On 26 Dec 1996 16:25:26 GMT, "Chris Thompson"
>Announcing the creation of a new Web site, devoted only to Racing
>Simulators. Not totally completed yet but will be soon. Check it out, and
>see why it is your 'One -Stop Site for Simulation Racing'.
Chris, I admire your ambition, but why is your site my 'One -Stop Site
for Simulation Racing'? I visited your site, and there was nothing
other than dysfunctional links. If you are going to launch a site,
you should alert the public to it when it has content, and then let
people decide. Between "The Pits" and "Sim Racing News" there are
dozens of utilities, articles, setups, downloadable cars, etc. You
are obviously industrious, so why spend your time doing something that
has already been done, especially something that has already been done
extremely well?
What we haven't seen in a web-site yet is a blow-by-blow account of an
actual race day for a successful sim racer. How does he judge the
weather presented to him? How long did he practice, and what
circumstances were presented to him requiring a change in setup and
what was that change? How did he qualify? In the race itself, how
were issues such as fuel, tire wear, pitting strategies handled?
This is only a suggestion of how you can bring something unique to the
table. Making links to the same utilities that every other sim racing
web site links is meaningless.

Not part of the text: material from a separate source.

Simulation summary

Crystal & Case & Theory & Remark & Result \\
\hline
InGaZnO$_4$ (amorphous, low density, 5.24 g/cm³) & O atom (neighbours Zn at 1.90 Å (which has 3 O), Ga at 1.96 Å (5 O), In at 2.23 Å (5 O), In at 2.49 Å (5 O); 3.26 Å from the defect) at an O vacancy (charge +2; the missing O was bonded to 1 Ga and 2 Zn; nearest metals Zn at 2.1 Å, Zn at 3.1 Å, Zn at 3.3 Å, Zn at 3.4 Å and In at 3.4 Å), broadened by 1 eV, energy scale aligned to the experimental peak of ZnO & LAK with a full core hole on r²SCAN geometries & not checked against measurements; a learned potential made the glass; includes a lasting rearrangement of the glass & maximum cross-section σ$_{max}$ of the 1st of 2 O K-edge absorption peaks 0.98 Mb; X-ray absorption cross-section σ at the 2nd of 2 O K-edge peaks 0.62 Mb \\
amorphous 2:1:2 indium-gallium-zinc oxide & O atom (neighbours Zn at 1.95 Å (which has 4 O), Zn at 1.96 Å (4 O), In at 2.16 Å (6 O), In at 2.51 Å (5 O)), quenched sample no. 3, free of defects, convolved with a 1 eV broadening function, energies calibrated on the observed peak of ZnO & r²SCAN with a full core hole & not checked against measurements; a learned potential made the glass & maximum cross-section σ$_{max}$ of the 1st of 4 O K-edge absorption peaks 0.92 Mb; X-ray absorption cross-section σ at the 2nd of 4 O K-edge peaks 0.76 Mb; oxygen K-edge X-ray absorption cross section at peak 3 of 4 0.61 Mb; O K-edge XAS intensity at the top of peak 4 of 4 (as a cross section) 0.44 Mb \\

A similar example is if the New York
Post, New York Daily News, Wall Street Journal and New York Times just
reprinted the same AP news wire releases. All of the papers would
have the same content, just in a slightly different layout. What
these papers bring to the party is an editorial view that is
drastically different from each other, and you can do the same thing
with your web site. Like the papers, if you are good, you will
prosper, if you stink, no hits. I am not trying to be needlessly
harsh, but I thought you could use a little advice.